Two 13.0-cm-diameter electrodes 0.59 cm apart form a parallel-plate capacitor. The electrodes are attached by metal wires to the terminals of a 14 V battery. What is the charge on each electrode after insulating handles are used to pull the electrodes away from each other until they are 1.7 cm apart? The electrodes remain connected to the battery during this process. What is the electric field strength inside the capacitor after insulating handles are used to pull the electrodes away from each other until they are 1.7 cm apart? The electrodes remain connected to the battery during this process. What is the potential difference between the electrodes after insulating handles are used to pull the electrodes away from each other until they are 1.7 cm apart?

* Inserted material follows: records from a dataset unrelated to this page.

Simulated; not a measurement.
{"formula": "RbSmMo2O8", "space_group": "Pbcn", "property": "point defect", "of": {"defect": "F on O's site", "site": ["O", "8d", 0.2369, 0.41, 0.6834]}, "method": {"name": "r²SCAN supercell at one k-point, searched from several starting structures in PBEsol, corrected for its size, and set against HSE06's band edges", "program": "VASP 6.6.1, with our DFT code for the band edges and the permittivity, and pydefect 0.10.1 for the correction"}, "notes": ["Aligned by the mean electrostatic potential, HSE06's valence-band top lies 0.71 eV below r²SCAN's, and its conduction-band bottom 0.36 eV above r²SCAN's, whose gap is 4.03 eV with the supercell's settings. The 4f electrons of Sm are held in the core, so any band edge, level or trapping that they would bring is left out. Unless it is said below, a deep level stays put while those edges move, so its depth changes by that edge's shift.", "The competing phases have Sm only as trivalent, so a real phase with another valence could raise the defect's least cost.", "The remaining notes are on the crystal's structure and ground state.", "Sm is calculated as trivalent, with its 4f electrons held in the core, so their moment and levels are left out. Its PAW file is pslibrary's, regenerated with an added f projector that was set by agreement with VASP.", "Sm's empty 4f level may really lie below the conduction band, and narrow the gap.", "The gap in r²SCAN is usually too narrow, unless a real 4f level lies inside it."], "caution": "Some of these results are doubtful; see the notes after them.", "values": {"host_band_gap_eV": 5.11, "stable_charges": [1, 0, -1], "transition_levels": [{"charges": "+1/0", "above_valence_band_eV": 3.83, "below_conduction_band_eV": 1.28}, {"charges": "0/-1", "above_valence_band_eV": 4.93, "below_conduction_band_eV": 0.18}], "formation_energy_with_fermi_level_at_valence_band_top_eV": {"+1": -2.45, "0": 1.38, "-1": 6.3}, "formation_energy_with_fermi_level_in_mid_gap_eV": 0.1, "growth_for_these_energies": {"favours_the_defect": "most", "chemical_potentials_from_elements_at_0_K_eV": {"F": -3.69, "O": -2.41}, "in_equilibrium_with": ["solid Rb₂MoO₄ from the Materials Project", "solid SmF₃ from the Materials Project", "solid MoO₂ from the Materials Project"]}, "unpaired_electrons": {"+1": 0, "0": 1, "-1": 0}, "capture_of_a_carrier": {"charge_before": 0, "captures": "hole", "zero_phonon_line_eV": 3.83, "relaxation_energy_eV": 1.52, "mean_phonon_energy_meV": 59, "huang_rhys_factor": null, "classical_barrier_to_nonradiative_capture_eV": 0.87, "emission_peak_if_radiative_eV": 2.31, "emission_width_at_300_K_eV": 0.78}}, "structure": {"cell": {"a": 5.142, "b": 19.161, "c": 8.147}, "sites": [["Rb", "4c", 0, 0.2282, 0.25], ["Sm", "4c", 0, 0.9945, 0.25], ["Mo", "8d", 0.0208, 0.4011, 0.5134], ["O", "8d", 0.1017, 0.3174, 0.9783], ["O", "8d", 0.2253, 0.4037, 0.3393], ["O", "8d", 0.2473, 0.4641, 0.0019], ["O", "8d", 0.2369, 0.41, 0.6834]], "relaxed_in": "r²SCAN", "starting_structure": "a measured one from the Crystallography Open Database"}, "ground_state": {"method": "r²SCAN", "program": "our DFT code", "energy_above_hull_meV_per_atom": 0, "magnetic_order_without_4f_moments": "none"}, "notes_on_the_results": {"notes": ["Charges from +1 to −1 were calculated, in a supercell of 96 atoms whose images lie 9.6 Å apart. There, at one mean-value k-point, away from Γ, VASP relaxed twelve defect structures with PBEsol, and then, with r²SCAN, the best at each charge that the defect held. A relaxation stops, often at its first step in the second functional, once it is predicted to gain under 4 meV more in the first or 8 meV in the second, and that gain is counted. One that runs out of steps may have up to 50 meV left. The size correction (after Kumagai and Oba) uses a static permittivity taken as 6.3 to 10.8 by axis. In our DFT code's perturbation theory with r²SCAN a polar vibration is too near zero in frequency to fix the permittivity, and that vibration is taken as real and very soft. Of three sites it is on the one that is lowest at a charge of +1, by 0.12 and 0.16 eV in PBEsol. Its other charges were started only there, and on another site its levels may differ. Of the four sites that O has, only three were calculated.", "At a charge of +1, it has 1 Mo at 1.98 Å and 1 Sm at 2.42 Å, where O had 1 Mo at 1.78 Å and 1 Sm at 2.34 Å, and lies 0.4 Å off the site. At a charge of 0, with one unpaired electron and 79% of the atoms' spin on one Mo, it has 2 Mo at 2.09 to 3.01 Å, 1 Sm at 2.38 Å and 1 Rb at 3.03 Å, where O had 2 Mo at 1.78 to 2.81 Å, 1 Sm at 2.34 Å and 1 Rb at 3.02 Å. At a charge of −1, it has 1 Mo at 2.14 Å, 1 Sm at 2.35 Å and 1 Rb at 2.98 Å, where O had 1 Mo at 1.78 Å, 1 Sm at 2.34 Å and 1 Rb at 3.02 Å, and lies 0.3 Å off the site.", "At a charge of 0 the defect can capture a hole from the valence-band top, which frees 3.83 eV. The atoms then move, by 11.2 amu^½ Å in mass-weighted distance, and give 1.52 eV to phonons, so the emission peaks at 2.31 eV. Of that relaxation, 0.25 eV is the correction for the cell's size, mostly for the ions' polarisation beyond it. The motion and its forces are only those within the cell. By the forces that set off that motion, the phonons' mean energy is 59 meV, and so the Huang–Rhys factor is 26. That makes the band 0.70 eV wide at half its height in the cold, and 0.78 eV at 300 K. The two states' parabolas cross 0.87 eV up, which is the classical barrier to capture without light. Any error in HSE06's gap passes into these energies. Stiff modes rule the phonons' mean energy, and far softer ones the atoms' motion, so that Huang–Rhys factor can't be trusted. The hole is taken from its band's edge, though by this method it first traps itself in this crystal, by 0.86 eV, which would lower the zero-phonon line by as much. In our tests in GaN, this method's emission peaks were 0.15 to 0.9 eV too low.", "F₂ and O₂ are taken as no richer than at 1000 K and 1 bar, and all else is at 0 K. With the Fermi level less than 2.45 eV above the valence-band top its energy is below zero, so it would form until it had pushed the Fermi level back.", "The level (0/−1) lies inside r²SCAN's own conduction band, and would leave the gap if it moved with that edge to HSE06's. By this method, the last electron at a charge of −1 is bound hardly more deeply, if at all, than one that traps itself in the perfect crystal, which gains 0.74 eV with its self-interaction avoided. So it may belong or pass to the host, and that charge may not be stable. Only the nearest neighbours are listed, so longer bonds may be left out. In such a compound of Mo, HSE06's gap may be too wide as well as too narrow, and the levels' depths err with it. The edges' error also passes into the formation energies of charged states, and of those with a shallow or localised carrier.", "The remaining notes are on the crystal's structure and ground state.", "Learned potentials relaxed some other structures of this formula and put them higher, and DFT didn't calculate them, so one may still be lower."], "on_the_method": {"known_error": "Twenty donors' levels were 0.15 eV from measured ones on average, but the seven deeper than 0.1 eV were 0.4 off and the worst 1.4; formation energies were 0.5 eV off for Schottky and Frenkel pairs, nearly all in halides, and a like calculation of neutral oxygen vacancies was 0.8 eV off."}}, "run_times": {"this_property": ["Our DFT code, r²SCAN single point (48 atoms, 12 k-points): 25 s on 4 vCPUs (Intel Xeon).", "Our DFT code, HSE06 single point with band energies (48 atoms, 8 k-points, bands at 1 k-point): 2.6 min on 32 vCPUs (Intel Xeon).", "Our DFT code, r²SCAN single point with band energies (48 atoms, 24 k-points, bands at 4 k-points): 14 s on 16 vCPUs (AMD EPYC).", "Our DFT code, r²SCAN DFPT Γ-point phonons, permittivity and Born charges with their ground state (48 atoms, 12 k-points): 37 min on 16 vCPUs (Intel Xeon).", "pydefect, finite-size charge corrections, 13 runs: 2 to 4 s each on 4 vCPUs, summing to 35 s.", "Its runs, timed or not, include those on the perfect crystal, and any on an element, but not those behind its hull of competing phases."]}}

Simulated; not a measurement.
{"formula": "CuMg4O5", "space_group": "I4/mmm", "property": "quasiparticle band gap", "method": {"name": "G₀W₀ from r²SCAN+U, without phonons or spin–orbit coupling", "program": "VASP 6.6.1", "known_error": "We have no test of this start against measurement, and in our tests on 16 magnetic insulators of 3d metals, G₀W₀ from r²SCAN missed the measured gap, mostly an optical one, by 0.35 eV on average and by 1.1 at worst, and was usually too narrow, but in one more, which r²SCAN leaves nearly without a gap, it was 2.3 eV too narrow."}, "notes": ["The remaining notes are on the crystal's structure and ground state.", "Without a U, r²SCAN can turn an insulating oxide or halide with moments into a metal.", "r²SCAN can give a metal moments that are too large, or that the real one lacks, and can choose the wrong order."], "caution": "The crystal's structure or ground state is in some doubt; see the notes after the results.", "structure": {"cell": {"a": 2.984, "c": 20.876}, "sites": [["Cu", "2a", 0, 0, 0], ["Mg", "4e", 0, 0, 0.1999], ["Mg", "4e", 0, 0, 0.4019], ["O", "2b", 0, 0, 0.5], ["O", "4e", 0, 0, 0.0997], ["O", "4e", 0, 0, 0.3004]], "relaxed_in": "r²SCAN", "starting_structure": "a calculated one from the Materials Project"}, "values": {"band_gap_eV": null}, "ground_state": {"method": "r²SCAN", "program": "our DFT code", "energy_above_hull_meV_per_atom": 38, "band_gap_eV": 0.0, "magnetic_order": "ferromagnetic", "kind_of_order_is_decided_in_this_method": false}, "notes_on_the_results": {"notes": ["G₀W₀ gives no result, since VASP's run in r²SCAN+U ended with no gap, and so would screen the crystal as a metal.", "The remaining notes are on the crystal's structure and ground state.", "Learned potentials relaxed some other structures of this formula and put them higher, and DFT didn't calculate them, so one may still be lower.", "The magnetic order is undecided, since the lowest states are too close to rank with confidence.", "The Cu ions lie on a symmetry axis and, by a rough count from the net moment, may have their d level partly filled, and no run started from a Jahn–Teller distortion that alternates from ion to ion. So r²SCAN could have missed a gap that needs such a distortion, or an order of the orbitals or charges."]}, "run_times": {"this_property": ["VASP, ground state for G₀W₀, unfinished (10 atoms, 32 k-points): 95 s on 16 vCPUs (Intel Xeon)."]}}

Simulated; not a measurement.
{"film": "Mo3Si", "face": "Mo₃Si(110)", "precursor": "MoO2Br2", "co_reactants": ["SiH3N(CH3)2"], "about": "A calculated cycle of thermal atomic layer deposition (ALD), in growth on one face of the film itself, so it says nothing of nucleation on another material. Its values are calculated, and use a measurement only where they say so. The precursor and the process may never have been tried, and volatility wasn't calculated. * marks an adsorbed species, (g) a gas and (s) a solid. Formulas show which atoms are joined, and no multiple bonds.", "caveat": "In rev-vdW-DF2's tests of this slab with Cl, CO and an adatom, a finer k-mesh than the energies' moved an energy of adsorption by up to 0.008 eV (0.5%), a wider cell (where the site was the same) by 0.005 eV (0.3%), and more held layers by 0.05 eV (3.1%), where the percentages are of those energies' mean size.", "series": ["Thermal ALD on Mo₃Si(110) with SiH3N(CH3)2, in which the metal's precursor changes", "Thermal ALD on Mo₃Si(110) from MoO2Br2, in which the co-reactant changes", "Thermal ALD from MoO2Br2 and SiH3N(CH3)2, in which the film or its face changes"], "conditions": "MoO2Br2 at 10 Pa for 2 s, then SiH3N(CH3)2 at 100 Pa for 10 s, each followed by 5 s in vacuum.", "method": {"slab": "The slab was cut from the crystal at rev-vdW-DF2's lattice (a = 4.891 Å), and is 6.7 Å thick, with its lowest 44% of atoms held and Si outermost. In rev-vdW-DF2 it had the lowest surface energy of 15 endings of 5 low-index faces that aren't polar, each in its smallest cell, at chemical potentials midway between those of the film's equilibria with its two neighbouring solids.", "dft": "Plane-wave PAW DFT in our DFT code. Each adsorbed fragment and each step was calculated alone on a slab about 11 to 14 Å wide. Learned potentials proposed poses and paths, and rev-vdW-DF2 gave the structures and the adsorbates' harmonic vibrations. r²SCAN+rVV10, optB88-vdW and RPBE are single points on those. optB88-vdW is close kin to rev-vdW-DF2, so their agreement shows little. RPBE has no dispersion, and can leave a molecule unbound on those structures, which acts as a false barrier to its landing, so its kinetics means little for bulky precursors.", "network": "The steps were listed by rule: the loss of each ligand, the scissions of small fragments, chosen transfers of H and of ligands, and the ways to volatile products. A step outside that list may be faster. A metal complex or silane that any of our cycles doses is taken only in the pose in which it lands, even where a step makes it on the face. Some have a form that is lower by 0.2 to about 2 eV, so such a step can be far too slow. A larger ligand breaks down only by the one or two routes that a rough search with the learned potential PET-MAD found easiest, and takes H in one order. That choice matters: for one Ru precursor, adding other cycles' carbon fragments cut the growth 7 to 600 times, and the precursor's own deposition thousands of times.", "rates": "Harmonic transition-state theory, on the adsorbates' own modes less a saddle's lowest, with those under 50 cm⁻¹ raised to that, and ideal gases with their full entropy. There's no tunnelling, and equivalent paths count once. Diffusion and a molecule's landing in its adsorbed state are assumed to have no barrier. An atom joins or leaves a solid, with no barrier, as a bare adatom. On a flat face a lone one usually lies well above the solid, so the last ligand may leave more easily at a real step or island. A metal atom can also do so with one of the face's O, as at a kink, and in a further run with one halogen. Either can give etching, which may or may not be real. Where DFT's layers of a compound film's own elements, or of Al or Zn, gather into islands, atoms also pass straight between those and the solids, which can speed etching as well as growth, though a step's values are a lone adatom's. Other atoms first have to leave theirs.", "simulation": "Our own mean-field rate equations, with 15 sites a nm² and nothing fitted to measurements, ran from the clean face until the cycles repeated, or for 20 to 100 cycles. A longer run, or shorter time steps, can change an outcome, even one that isn't marked as still changing. By-products never return, one with a metal, Si or B but no C or H leaves no faster than its vapour pressure in that functional allows (where it isn't also a reactant, and the calculated solids and 100 Pa of O2 can make it up; RPBE's is often many powers of ten above the others', and can give false etching), and the face keeps its structure. In a cycle, residues stay on top and block the face, and a solid that their chemical potentials favour is only noted. The precursor was also run by itself, on the steps that all its cycles on this face share, and once more with its metal's carbides, nitrides, oxides and phosphides free to grow and one atomic layer of the film within reach. Any carbon of its own can also become graphite, with no barrier, in a third such run, and in no other. No other solid has a surface of its own, so the model can miss the growth of an oxide that ends a real window. The metal and each calculated compound of the film's two elements can grow, with no barrier to nucleation or to mixing, though a bare metal atom reaches a compound only through its pure solid, and one atomic layer of the earlier film can react in each cycle, or in the whole of a reactant's run by itself. Many windows rest on that depth: with four layers, the growth or the precursor used moved by over 10%, at the usual dose or a hundredfold one, at 59% of 1,936 points in compounds' windows in rev-vdW-DF2. Si or B that nothing takes up stays adsorbed, so its dose limits itself by assumption.", "crowding": "A fragment's binding weakens as in DFT's layers of it, or of one with the same two or more atoms other than H, and steeply beyond the densest, which a small cell can make too sharp for a large ligand. Any other, and NH3, is raised by the layer's spreading pressure times its van der Waals footprint, and if it's volatile by at most its binding. A gas with a calculated vapour pressure counts as volatile above 1e-4 Pa, a sharp switch that can itself set an onset. A metal complex's saddle is raised as its reactants are, and any other by the mean of its two sides. There are no hydrogen bonds between unlike species, so NH3 and H2O are hindered too much. In 267 of our rev-vdW-DF2 calculations of a fragment or a saddle in a layer of another, made after this rule was chosen, the mean rise was 0.60 eV, and 0.93 eV by this rule, whose mean error was 0.45 eV (68% of the rises' mean size). 67% of those layers were of O, H, NH or Cp, and 89% on pure metals. A full layer can jam, since a step's products need their whole size in it, which can give a false lack of growth. Growth can be very sensitive to those sizes: making one residue 7% smaller cut one cycle's a hundredfold, and giving fragments that differ only in H their own sizes, in place of one, moved some onsets by over 200 K, in several functionals alike. The model also assumes that H crowds only H, that bare metal atoms crowd only each other, that a co-reactant's own O, N, halogen, Si, B, Al or Zn species crowd only 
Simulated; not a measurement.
{"series": "Guests put into the same voids of amorphous W₄N, in which only the guest changes", "guest": "Ir", "host": "amorphous W₄N", "what": "One extra Ir atom, put in turn into each cell's roomiest void and the roomiest that lies 4.5 Å or more from that, and the lowest way that was found out of the place in which it comes to rest. That can be the site of a host atom, which it has pushed away. These are single hops, often uphill or with neighbours moving too, and not a path across the film.", "method": "Plane-wave PAW DFT in our DFT code, in neutral cells at the host's own lattice, with a Gaussian smearing of 0.1 eV and no vibrational terms. r²SCAN relaxed the atoms to about 0.025 eV/Å, and ran climbing-image elastic bands to 0.06, at the one k-point (¼, ¼, ¼) and without the program's default test that a top has only one unstable direction. Its energies are single points with a search for lower electronic states, on a shifted 2×2×2 mesh, with a smooth cutoff centred on 570 eV, and are extrapolated to no smearing. PBEsol and RPBE have the same structures, scaled to the host's volume in that functional, with no relaxation or search of their own, so a very low barrier can come out negative. They start from r²SCAN's state, or for a foreign guest from V to Ni afresh, with a moment on it.", "search": "The learned potential PET-MAD-S 1.6 let the guest fall, up to six times, to any lower state that it found within 2 Å or behind a barrier under 0.3 eV. It then pulled it in up to 16 directions until it rested in a well 2 Å or more away, and relaxed up to six of those paths. r²SCAN ran up to four of the lowest. From r²SCAN's start, another learned potential then made bands to up to 32 points around the guest, and r²SCAN ran up to three of the lowest. Where r²SCAN met a lower start, both searches proposed again from there, for up to six rounds in all. r²SCAN's lowest band from the last start that moves the guest 1.8 Å or more is given, with any that ends in a well preferred.", "definitions": "The solution energy is the cell's with the guest, less the host's and that of an atom of the guest's element. Where the host relaxed to a lower state once the guest was taken out, that state is the reference (host_settled_by_eV). The barrier is the path's top over its start, and the top over the element is the sum of those two. Any settling of the glass along the path counts in its top and end. An element's reference is its crystal, relaxed in each functional: face-centred cubic Ir. A rate is (kT/h) exp(−barrier/kT), with that prefactor assumed, for a guest that is already at the start. It ignores the hop back, and so is no rate of diffusion. Neighbours lie within 0.45 Å of the sum of the two covalent radii. Charges and volumes are Bader's, and are null where the program warned of unstable basins at or beside the guest, and for Be, whose charges proved erratic. Moments are Hirshfeld's, and in a host that is otherwise no magnet a small one on the cell alone may be an artefact. atoms_near lists those within 3.6 Å of the guest, by their x, y and z from it in Å. band is at the one k-point, and gives each image's distance of the guest from its start in Å, and its energy in eV. Of the other bands, an unfinished one was usually stopped as too high, so its top is no saddle, and one to no well ends under 0.05 eV below its top. band's_warnings are the program's own codes. estimated_change_at_a_relaxed_volume_eV comes from the pressures and the bulk modulus, and isn't included in any value.", "lab_check": "This missed its check. It rests on three loose measurements of Cu's activation energy, with a mark of 25% on average. The last probably includes the energy of solution, and our mean top over the element is 58% under it. We found no value that we could use for amorphous Ta–N, Ta–Si–N, Ti–Si–N, W–N or a carbide. In 32 scored cases in metallic glasses the same barrier was on average 53% off, and too low in all. So these single hops' barriers and rates shouldn't be taken for those of long-range diffusion. No solution energy was checked.", "known_errors": "Sites differ, so in nitrides and carbides a case's mean solution energy has a standard error of about 0.24 eV (34% of its typical size), and its mean barrier one of 0.23 eV (18%). In other hosts those are 0.16 eV (26%) and 0.18 eV (16%). A missed path leaves a barrier too high, and a missed site leaves a solution energy too high and usually its barrier too low. The later rounds of the search lowered the first round's top by over 0.1 eV in 161 of 791 voids. In 5% of hops the motion across the top is chiefly the host's, so the barrier of the guest's own step may differ. In 15 cases, a search twice as hard from another seed moved 90 solution energies by a mean of 0.24 eV (31% of their mean size): 22 down and 14 up by over 0.1 eV, and at worst by 2.0. It moved 88 barriers by a mean of 0.29 eV (22% of their mean size): 22 down and 24 up by over 0.1 eV, and at worst by 2.5. It moved those 15 cases' mean barriers by a mean of 0.16 eV (12% of their mean size). Going from the one k-point to the mesh moved 1309 barriers of voids and vacancies by a mean of 0.05 eV (5% of their mean size), and a 3×3×3 mesh then moved 16 voids' barriers by a mean of 0.02 eV (1% of their mean size). VASP's r²SCAN, on the same structures, differed from 23 barriers by a mean of 0.005 eV (0.5% of their mean size). The test of a top's order left 13 voids' barriers unchanged, 12 of them in metallic glasses. Three more, in trial cells of nitrides, gave no comparison, as the repeat found a lower start. No larger cell was tried.", "the_host": {"cells": "3 periodic cells with no surface, chosen from four or five for a low energy and no strong Bragg peak, though so small a cell can be partly ordered or demixed. Learned potentials quenched them from the melt (NEP89, under 1 GPa, at about 200 and 600 K/ps; PET-MAD-S 1.6 at about 1000 K/ps), with springs to keep hot anions from 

"HISS": -0.47, "HSE06, relaxed": 0.61}, {"member": "cell 4, site 124 (In2Zn2)", "r²SCAN": 0.1, "HSE06": -0.48, "DD-PBE0": -2.11, "HISS": -1.64, "HSE06, relaxed": -0.59}, {"member": "cell 4, site 93 (Ga2Zn)", "r²SCAN": 0.92, "HSE06": 0.16, "DD-PBE0": -1.42, "HISS": -1.02, "HSE06, relaxed": 0.04}, {"member": "cell 5, site 151 (Ga2Zn)", "r²SCAN": -0.07, "HSE06": -0.38, "DD-PBE0": -1.87, "HISS": -1.49, "HSE06, relaxed": -0.46}, {"member": "cell 6, site 159 (In2Ga)", "r²SCAN": 0.08, "HSE06": -0.39, "DD-PBE0": -1.92, "HISS": -1.41, "HSE06, relaxed": -0.51}, {"member": "cell 6, site 94 (In2Ga)", "r²SCAN": -0.05, "HSE06": -0.68, "DD-PBE0": -2.32, "HISS": -1.99, "HSE06, relaxed": -0.8}, {"member": "cell 7, site 142 (Ga2Zn2)", "r²SCAN": -0.01, "HSE06": -0.4, "DD-PBE0": -1.95, "HISS": -1.48, "HSE06, relaxed": -0.53}, {"member": "cell 7, site 77 (InGaZn)", "r²SCAN": 0.23, "HSE06": -0.4, "DD-PBE0": -1.99, "HISS": -1.62}, {"member": "cell 8, site 117 (InZn2)", "r²SCAN": 0.42, "HSE06": -0.02, "DD-PBE0": -1.62, "HISS": -1.23, "HSE06, relaxed": -0.15}, {"member": "cell 8, site 75 (Ga2Zn)", "r²SCAN": 0.26, "HSE06": -0.19, "DD-PBE0": -1.72, "HISS": -1.22, "HSE06, relaxed": -0.32}], "agreement": {"margin": 0.05, "all methods": {"on_each_member's_sign": {"agree": 3, "disagree": 10, "too_close_to_tell": 2}, "on_each_pair's_order": {"agree": 82, "disagree": 11, "too_close_to_tell": 12}}, "HSE06 against r²SCAN": {"on_each_member's_sign": {"agree": 8, "disagree": 4, "too_close_to_tell": 3}, "on_each_pair's_order": {"agree": 87, "disagree": 3, "too_close_to_tell": 15}, "mean_difference": -0.515, "mean_absolute_difference_as_percent_of_the_mean_size": 112.4, "mean_absolute_difference_in_changes_between_members_as_percent_of_their_mean_size": 23.4}, "DD-PBE0 against r²SCAN": {"on_each_member's_sign": {"agree": 3, "disagree": 10, "too_close_to_tell": 2}, "on_each_pair's_order": {"agree": 87, "disagree": 7, "too_close_to_tell": 11}, "mean_difference": -2.1, "mean_absolute_difference_as_percent_of_the_mean_size": 458.1, "mean_absolute_difference_in_changes_between_members_as_percent_of_their_mean_size": 30.3}, "HISS against r²SCAN": {"on_each_member's_sign": {"agree": 3, "disagree": 10, "too_close_to_tell": 2}, "on_each_pair's_order": {"agree": 85, "disagree": 10, "too_close_to_tell": 10}, "mean_difference": -1.7, "mean_absolute_difference_as_percent_of_the_mean_size": 370.3, "mean_absolute_difference_in_changes_between_members_as_percent_of_their_mean_size": 38.6}, "HSE06, relaxed against r²SCAN": {"on_each_member's_sign": {"agree": 6, "disagree": 4, "too_close_to_tell": 4}, "on_each_pair's_order": {"agree": 77, "disagree": 5, "too_close_to_tell": 9}, "mean_difference": -0.624, "mean_absolute_difference_as_percent_of_the_mean_size": 131.6, "mean_absolute_difference_in_changes_between_members_as_percent_of_their_mean_size": 22.6}}}]}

The electrodes remain connected to the battery during this process.

Answer 1

Step-by-step explanation:

The capacitor is of parallel plate capacitor type

Capacitance C = ε₀ A / 4π d

ε₀ is 8.85 x 10⁻¹² , A is plate area and d is distance between plate .

d = 1.7 cm

C = 8.85 x 10⁻¹² x π x (6.5 x 10⁻² )² / 4π x 1.7 x 10⁻²

= 55 x 10⁻¹⁴F .

Charge on each electrode = C x V , V is voltage of battery .

= 55 x 10⁻¹⁴ x 14

= 770 x 10⁻¹⁴ C

Electric field strength = V / d where V is potential difference of battery , d is distance between plate .

= 14 / 1.7 x 10⁻²

= 8.23 x 10² V / m

The potential difference between plate

= potential difference of the battery

= 14 V .